When they put it like that, it really makes a lot of sense. Ok, so onto the fate part.
Last week, a co-worker of mine lost his house in a fire. Basically everything was destroyed by either fire, smoke, or water damage. They were left with nothing.
Can you even imagine?
I'm not even talking about clothes or furniture or any of that. All of that can be replaced. But think about those old photo albums from your parents, or a special family heirloom you inherited, or perhaps an urn of ashes from a deceased loved one or pet.
Gone.
Destroyed.
Forever.
It was heartbreaking to hear this news. Fortunately, I am blessed to work for a company that is more like a family than a business, and we overwhelmed them with donations of clothes and school supplies and gift cards within the first fews days after the fire. But those donations cannot substitute for those irreplaceable items.
It really gives you a perspective to reflect on. Both the tiny houses and the complete loss of a house.

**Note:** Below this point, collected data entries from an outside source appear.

Calculated properties

* Ti6CN3 (P21/m), dilute Cu solute: r²SCAN enthalpy of dissolution per Cu atom 1.38 eV, E_sol(Cu) at the solubility limit 1.40 eV, lattice volume change per dissolved copper atom 9.8 Å^3, solution enthalpy difference (at saturation minus from the element) 0.02 eV
* Mn5Co3B32 (P2/m, no. 10), isolated Cu impurity: r²SCAN enthalpy of dissolution per Cu atom 1.74 eV, E_sol(Cu) at the solubility limit 1.74 eV, lattice volume change per dissolved copper atom 2.1 Å^3, solution enthalpy difference (at saturation minus from the element) 0.00 eV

Simulation summary

FeCu3Co4Mn4Ni4 (space group I4mm, no. 107), external pressure of 2.5 GPa; DFT-PBE; cell length a 5.741 Å; c-axis length 11.07 Å; ρ_calc 8.530 g/cc; mean distance to the closest neighbouring atom 2.436 Å; shortest Co–X distance (X in the first shell) 2.409 Å; longest Co–X distance (X = first-shell neighbor) 2.917 Å
K2Cr4O9 (space group P42/m, no. 84); PBE+U; cell length a 5.780 Å; c-axis length 14.44 Å
BiSb5Te6 (space group P3m1, no. 156), +1% uniaxial deformation along [11-20]; PBE+D3(BJ); cell length a 4.320 Å; c-axis length 23.32 Å; ρ_calc 6.936 g/cc; mean distance to the closest neighbouring atom 3.032 Å; shortest Te–X distance (X in the first shell) 3.008 Å; longest Te–X distance (X = first-shell neighbor) 3.387 Å
CsCu2I3 (space group Cmcm, no. 63); DFT-PBE; cell length a 10.19 Å; b 13.74 Å; c-axis length 6.423 Å; ρ_calc 4.731 g/cc; mean distance to the closest neighbouring atom 2.881 Å [observed: a = 10.548, b = 13.172, c = 6.097 Å (diffraction, on the paper's own axes), density 5.01 g/cm³ (single crystal)]
K3TaNb2O9 (space group P4mm), +1% uniaxial strain along [110]; DFT-PBEsol; cell length a 3.991 Å; c-axis length 12.05 Å; ρ_calc 5.434 g/cc; mean distance to the closest neighbouring atom 2.116 Å; shortest Nb–X distance (X in the first shell) 1.895 Å; longest Nb–X distance (X = first-shell neighbor) 2.120 Å
3R-NbS2 (space group R3m, no. 160); PBE+D3(BJ); cell length a 3.299 Å; c-axis length 17.64 Å; ρ_calc 4.703 g/cc; mean distance to the closest neighbouring atom 2.465 Å; shortest Nb–X distance (X in the first shell) 2.462 Å; longest Nb–X distance (X = first-shell neighbor) 2.469 Å [observed: a = 3.33, c = 17.91 Å (rhombohedral), density 4.4 g/cm³ (rhombohedral, 298 K)]
Rh2O3(II)-type In2O3, ε_biax = -1.5% in the (100) plane; DFT-PBE; cell length a 8.225 Å; b 5.509 Å; c-axis length 5.600 Å; ρ_calc 7.268 g/cc; mean distance to the closest neighbouring atom 2.151 Å; shortest In–X distance (X in the first shell) 2.146 Å [observed: In2O3 (Pbcn): a = 7.929, b = 5.482, c = 5.59 Å (powder, on the paper's own axes); unstrained In2O3 (D5_3, Ia-3): density 7.179 g/cm³]
Nb8CN7 (space group C2/m, no. 12), +1% uniaxial deformation along [100]; DFT-r2SCAN; cell length a 10.44 Å; b 5.953 Å; c-axis length 7.610 Å; ρ_calc 8.232 g/cc; mean distance to the closest neighbouring atom 2.206 Å; shortest Nb–X distance (X in the first shell) 2.201 Å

When trigonal NbPtS6Sn [#156] is calculated with HSE06+D3(BJ), the calculated energy gap is 0.00 eV. We ran r²SCAN on monoclinic BrClH2K4 [#10] (2 GPa) and found that its lowest ω_opt(Γ) (< 0 if imaginary) is 54.81 cm-1, its mean high-frequency relative permittivity is 2.545 and its direction-averaged n(0) is 1.595. We ran SevenNet-l3i5 (machine-learned potential) on tetragonal Mg5SeZn [#123] and found that its formation enthalpy is -0.24 eV/atom. When monoclinic In4SSe2Te [#8] (biaxial ε∥ = -1.5%, (100) plane) is calculated with HSE06+D3(BJ), the lowest ω_opt(Γ) (< 0 if imaginary) is 41.03 cm-1. We ran HSEsol on tetragonal CuF4Sr [#140] and found that its cell volume per atom is 13.8 Å3/atom. Experimentally, it has a volume of 14.16 Å³/atom (diffraction). We ran r²SCAN on tetragonal AsBi3KRb3Sr4 [#107] and found that its me* is 0.20 mₑ. We ran PET-OMAD-S (machine-learned potential) on monoclinic Ag2Al2Se3Te [#5] and found that its formation enthalpy is -0.49 eV/atom. We ran SevenNet-l3i5 (machine-learned potential) on orthorhombic Ca2S4Th [#65] and found that its cell volume per atom is 27.8 Å3/atom. We ran PBEsol+DMFT on cubic Fe7Ga [#225] and found that its max. long-lived d moment (PM state) is 1.741 Bohr magnetons, its instantaneous d-shell moment (maximum over sites) is 2.348 Bohr magnetons and its quasiparticle mass renormalization is 4.536. When tetragonal Co3Fe2Pd [#99] is calculated with r²SCAN, the formation enthalpy is -0.05 eV/atom. When Hf2Cl4I3Br [P1] is calculated with rVV10 (remark: doubtful), the me* is 1.59 mₑ. We ran r2SCAN+D3(BJ) on rhombohedral Mg2SSe4Zn3 [#160] (biaxial ε∥ = -0.8%, (10-10) plane) and found that its calculated energy gap is 2.23 eV. We ran PBEsol+DMFT on Ti3Pt2NiGa3 [P-62m] and found that its max. long-lived d moment (PM state) is 0.262 Bohr magnetons, its instantaneous d-shell moment (maximum over sites) is 1.619 Bohr magnetons and its quasiparticle mass renormalization is 1.313. We ran SOGGA11 on cubic S4TaTl3 [#217] (remark: without LO-TO splitting) and found that its highest Γ-point phonon frequency is 418 cm-1. When TaRuN2 [Pmm2] is calculated with MACE-MPA-0 (machine-learned potential) (remark: doubtful: it relaxed to a cell whose proportions differ from the given one's by over 8%), the formation enthalpy is -0.35 eV/atom. We ran r2SCAN+D3(BJ)-ATM on tetragonal AcCuOTe [#129] and found that its formation enthalpy is -2.09 eV/atom. We ran LDA+U on monoclinic GeMg2O6Ti [#12] (fixed Mg2SiGeO6 cell) and found that its calculated smallest direct gap is 2.525 eV. When rhombohedral I6KLaNa2 [#146] (biaxial ε∥ = +1%, (0001) plane) is calculated with PBE0, the calculated smallest direct gap is 5.324 eV. We ran PBEsol on Sc2InO [R-3m] (remark: without LO-TO splitting) and found that its highest Γ-point phonon frequency is 443 cm-1. When β-Al2O5Ti (uniaxially strained by +2% along [001]) is calculated with r²SCAN, the ΔE vs. the undeformed cell is 2.724 meV per atom and the tension-positive uniaxial stress is 4.143 GPa. We ran LDA on triclinic BiIn3Te4Zn [#1] and found that its cell volume per atom is 33.2 Å3/atom. When orthorhombic CdPb2S3 [#71] is calculated with mBJ (remark: doubtful), the me* is 0.31 mₑ. When Sr2IrPtGe6 [Amm2] is calculated with r²SCAN, the calculated energy gap is 0.00 eV. We ran HSEsol on rhombohedral Al3As3Ga4Sb4 [#160] (fixed Ga4Al3P3Sb4 cell) and found that its calculated smallest direct gap is 0.404 eV.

Calculated properties

Crystal	Space group	Functional	Result
Ba₂Zn₂TiN₄	P4₂/mcm, no. 132	r2SCAN+rVV10	formation energy per atom -0.83 eV/atom
Tl₂Cd₃PoTe₃	P3̄m1, no. 164	r2SCAN+rVV10	modulus of elasticity in shear 11 GPa; elastic modulus 30 GPa
Tl2AlF5	P4/mmm	HSE06	calculated E_gap 4.91 eV
SrCo₂O₃	Cmcm, no. 63	r2SCAN+U	mean atomic volume 12.6 Å³/atom
LiPt₂In	I4/mmm, no. 139	r2SCAN	magnetic moment 0.00 Bohr magnetons per atom
HfNbMo	P4₁22, no. 91	PBE	magnetic moment 0.00 Bohr magnetons per atom
Li₂PdI₆	P3̄1m, no. 162	r2SCAN+rVV10	formation energy per atom -0.68 eV/atom
Pb₂InBr₃Cl₂	I4cm, no. 108	r2SCAN+rVV10	mean atomic volume 29.2 Å³/atom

Simulation summary

compound & symmetry & case & functional & remark & work function Φ [eV] & expt. \\
\hline
Pt2Si (platinum silicide) & #139 & (100) facet, 9.9-Å-thick slab & GGA-PBEsol & - & 5.17 & Pt2Si (I4/mmm): work function 5.6 eV (approximate mid-value of reported values) \\
ThTl3 intermetallic & - & slab cut parallel to the (111) plane, about 11 Å thick, with lanthanum in place of the outermost thorium & GGA-PBEsol & doubtful & 3.64 & - \\
HfPdBi intermetallic & #107 & (110) facet, 9.6-Å-thick slab & r2SCAN+SOC & - & 3.97 & - \\
LiTlGe (lithium thallium germanide) & #186 & (10-10) facet, 7.8-Å-thick slab & GGA-PBE & - & 3.11 & - \\
MoPt2-type VNi2(001) surface & - & 7.5-Å-thick slab & DFT-LDA & - & 4.89 & - \\
ordered Hf0.5Zr0.5C(11-20) surface & #166 & 4.9-Å-thick slab & GGA-PBEsol & - & 3.61 & - \\
CrNb2CN2(010) surface & #44 & 8.6-Å-thick slab & DFT-LDA & - & 3.69 & - \\
CaMnCoP2 (calcium manganese cobalt phosphide) & #119 & (100) facet, 3.8-Å-thick slab & PW91 & doubtful & 4.02 & - \\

r²SCAN predicts that zircon-type TmVO<sub>4</sub> has a formation energy of -3.33 eV/atom.
derived from a search for surface states (r²SCAN) gives InOF [Fddd] (remark: may differ on a face or cut of like energy) a share of the crystal's semilocal gap that the face keeps of 95 %.
phonons at Γ and the response to a field (r²SCAN+rVV10) predicts that alpha-GeSe (temperature: 300, carriers: holes, doping: 19) has a static permittivity, as AMSET was given it of 19.1 and a polar phonon's effective energy of 26 meV.
r²SCAN predicts that chalcopyrite-type ZnSnSb<sub>2</sub>(101) surface has a surface energy of 0.59 J/m2.
r²SCANh predicts that Lu<sub>6</sub>In<sub>5</sub>TiO<sub>18</sub> [#8] has a calculated band gap of 0.00 eV.
PBEsol predicts that Ni<sub>5</sub>B<sub>2</sub>(42-1) surface [#15] (no spin) has a work function of 4.96 eV.
r²SCAN predicts that CaPdCd<sub>2</sub> [#62] has a formation energy of -0.53 eV/atom.
HSE06 predicts that LiMoSbO6 [Pna21] has a calculated band gap of 3.84 eV.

Calculated properties

| Compound | Symmetry | Method | Result |
|---|---|---|---|
| PaCu2In | Fm-3m | DFT (r2SCAN) | density 10.75 g/cm³; energy above competing phases 32 meV/atom; cohesive energy 4.22 eV/atom; states at Fermi level 0.67 per eV per atom |
| monoclinic Hf2Ti2N3 | C2/m, monoclinic | r²SCAN, from the optical spectrum | plasma energy of the free electrons 3.76 eV |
Computed values

Within optB88-vdW, InAl4GaN6 in Cm (remark: doubtful: it includes the strain energy of another functional's geometry) is found to have a formation energy per atom of -1.25 eV/atom.
Within HSE06, the Zr-Au-Ag compound Zr2Au3Ag in P4mm is found to have an electronic density of states near the Fermi level (within about 0.2 eV) of 0.322 states/eV per atom.
Within HSE06, MgHfN2 (magnesium hafnium nitride) in R-3m is found to have a frequency of the lowest Γ-point optical mode (negative values denote imaginary frequencies) of 160.9 cm^-1.
CsTlO2 (cesium thallium oxide) in R-3m (-1.5% (0001) biaxial strain) was studied in r²SCAN+D3(BJ)-ATM, where its frequency of the lowest Γ-point optical mode (negative values denote imaginary frequencies) equals 53.20 cm^-1, its mean electronic dielectric constant ε_∞ equals 5.016 and its long-wavelength index of refraction (isotropic average) equals 2.240.
Within PBEsol, GaNaFr2Cl5F in I4mm (strained +5.4% in shear between [110] and [001]) (remark: without LO-TO splitting) is found to have a highest Γ-point phonon frequency of 440 cm^-1.
CsYHgF6 in P312 was studied in r2SCAN, where its low-frequency dielectric constant equals 6.9.
Within r2SCAN, AgIn2BiI6 (silver indium bismuth iodide) in R3 is found to have an atomic volume of 41.9 Å³ per atom.
Within HISS+SOC, HfGaInZnN4 in Pm is found to have a calculated E_g (direct) of 2.332 eV.
Within HSE06, MgPbSn4Se6 in P2/m (+1.2% shear strain between [001] and [010]) is found to have a calculated E_g of 0.00 eV.
the Co-Al compound CoAl5 in P4/mmm was studied in r2SCAN, where its ρ(300 K) equals 7.1 μΩ cm.
PtNiAl2 in I-4m2 was studied in PBEsol, where its ρ(300 K) equals 10.6 μΩ cm.
Within LDA, SnSi9 (tin silicide) in Imm2 (remark: doubtful: the gap is so narrow that the bands may be crossed or inverted) is found to have a calculated E_g of 0.09 eV.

DFT results

r2SCAN meta-GGA gives VMn₂Ir intermetallic in Fm3̄m, #225 a per-atom electron population of the occupied V(3d) states of 3.9, an occupied V 3d band centre relative to EF of -1.53 eV, a per-atom electron population of the occupied Mn(3d) states of 5.7, an occupied Mn 3d band centre relative to EF of -2.31 eV, a per-atom electron population of the occupied Ir(5d) states of 8.1 and an occupied Ir 5d band centre relative to EF of -2.91 eV.
r2SCAN meta-GGA predicts that Ta₂Mn₃Co intermetallic in R3̄m, #166 has a mean atomic volume of 13.7 Å3/atom.
r2SCAN meta-GGA predicts that Ag₈Se₆Si argyrodite in Pmn2₁, #31 has an electric field gradient Vzz at Si of 0.71 ×10²¹ V/m² and an electric field gradient asymmetry η at the silicon nucleus of 0.50.
r2SCAN meta-GGA predicts that Pt₂MnIn intermetallic in I4/mmm, #139 has an Im ε_inter at ħω = 0.5 eV of 17, an Im ε_inter at ħω = 0.75 eV of 21, an Im ε_inter at ħω = 1 eV of 22, an Im ε_inter at ħω = 1.25 eV of 19, an Im ε_inter at ħω = 1.5 eV of 18 and an Im ε_inter at ħω = 2 eV of 16.
r2SCAN meta-GGA gives the potassium gadolinium oxide KGdO₂ in R3̄m, #166 a total magnetic moment per atom of 0.00 μB/atom.
r2SCAN meta-GGA predicts that CsLiFeS2 in Cmme has an effective mass of electrons of 4.70 m₀.
r2SCAN meta-GGA predicts that Sc2FePdC in P4/mmm has a per-atom electron population of the occupied C(2p) states of 3.6 and an occupied C 2p band centre relative to EF of -3.42 eV.
r2SCAN meta-GGA predicts that V₄Cr₃Ni intermetallic in Pmmm, #47 has a free-carrier plasma energy without interband screening of 4.42 eV, a minimum Drude plasma frequency over polarization directions of 4.02 eV, a lowest plasmon energy of 10.53 eV, a solar absorptance of an opaque sample of 42 %, a visible light transmittance of a 10 nm film of 16 % and an energy width ΔE of the hyperbolic window of 0.00 eV.
r2SCAN meta-GGA predicts that ScTiAl₄ intermetallic in F4̄3m, #216 has a μ_0M_s of 0.10 T and a spin polarization P at the Fermi energy of -33 %.
r2SCAN meta-GGA predicts that Ir₂Cu₂Zn₅ intermetallic in P1̄, #2 has a 450 nm reflectance of 53 %, a 550 nm reflectance of 58 %, a 633 nm reflectance of 57 % and a 650 nm reflectance of 57 %.
r2SCAN meta-GGA gives La₂Mg₂Co intermetallic in P4/mmm, #123 a volume-normalized absorption cross section of a small nanosphere in water (400–700 nm) of 24 μm²/μm³ and a volume-normalized absorption cross section of a small nanosphere in water (700–1350 nm) of 5.4 μm²/μm³.
r2SCAN meta-GGA predicts that F₃HPb in P2₁/m, #11 has an effective mass of electrons of 1.10 m₀.
r2SCAN meta-GGA predicts that Y₃Pd₄In₄ intermetallic in Immm, #71 has a reflectance trough wavelength of 560 nm and a minimum reflectance of the dip of 49 %.
r2SCAN+rVV10 gives KZnPuS3 in Cmcm a calculated band-gap energy of 0.54 eV.
r2SCAN meta-GGA predicts that RuCu2Zn5 in I4/mmm has a calculated band-gap energy of 0.00 eV.
r2SCAN meta-GGA predicts that LaIrAuSn₂ intermetallic in P4/nmm, #129 has a 450 nm reflectance of 42 %, a 550 nm reflectance of 47 %, a 633 nm reflectance of 49 % and a 650 nm reflectance of 50 %.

With r²SCAN+rVV10, we obtain for C15H13Br3N2O3 (P-1) a theoretical band gap of 2.3 eV.

Calculations on tetragonal Cl1 Gd1 Po1 (P4/nmm, #129) with HSE06 yield a theoretical band gap of 0.9 eV.

With r2SCAN, we obtain for trigonal B1 Ba2 Cl1 O3 (P-3m1, #164) a ΔEf of -3.0 eV per atom.

With r²SCAN+rVV10, we obtain for orthorhombic Fe1 Se5 Ta2 (Cmcm, #63) (remark: metallic, and in good metals electrons carry most of the heat) a Pugh's ductility index (B/G) of 1.75, a longitudinal elastic wave velocity (vl) of 2.90 km/s, a speed of sound (transverse waves) of 1.65 km/s, a mean sound velocity vm of 1.84 km/s, a ΘD of 194 K and a minimal lattice thermal conductivity (k_min) of 0.44 W m-1 K-1.

With r2SCAN, we obtain for tetragonal La2 Mg1 Ni4 Sn3 (P-4m2, #115) an interband imaginary permittivity ε″ at 0.5 eV of 81, an interband imaginary permittivity ε″ at 0.75 eV of 35, an interband imaginary permittivity ε″ at 1 eV of 21, an interband imaginary permittivity ε″ at 1.25 eV of 19, an interband imaginary permittivity ε″ at 1.5 eV of 18 and an interband imaginary permittivity ε″ at 2 eV of 12.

It makes you wonder what you have hidden under the bed or in the back of a closet that maybe you don't need anymore, or maybe you don't realize how much you would miss it if it was gone.
So, I am now inspired to go through our house and purge what we don't need or don't like anymore. But more importantly, I am inspired to love this house, all 1075 square feet of it, for what is it. It is not a tiny house, or even a small house by some standards. It is modest, yes, but generous on space when you consider what others are living in (by choice, or not). And you know what? If I don't feel like we have enough storage space, maybe I don't need to be storing so much stuff.
I encourage you to wander through Tumbleweed Tiny House Company's site and the Tiny House Blog. Am I moving into a 184 square foot house? No. Am I telling you to? Definitely not (unless you want to). But I do believe that we could each learn something from these tiny houses.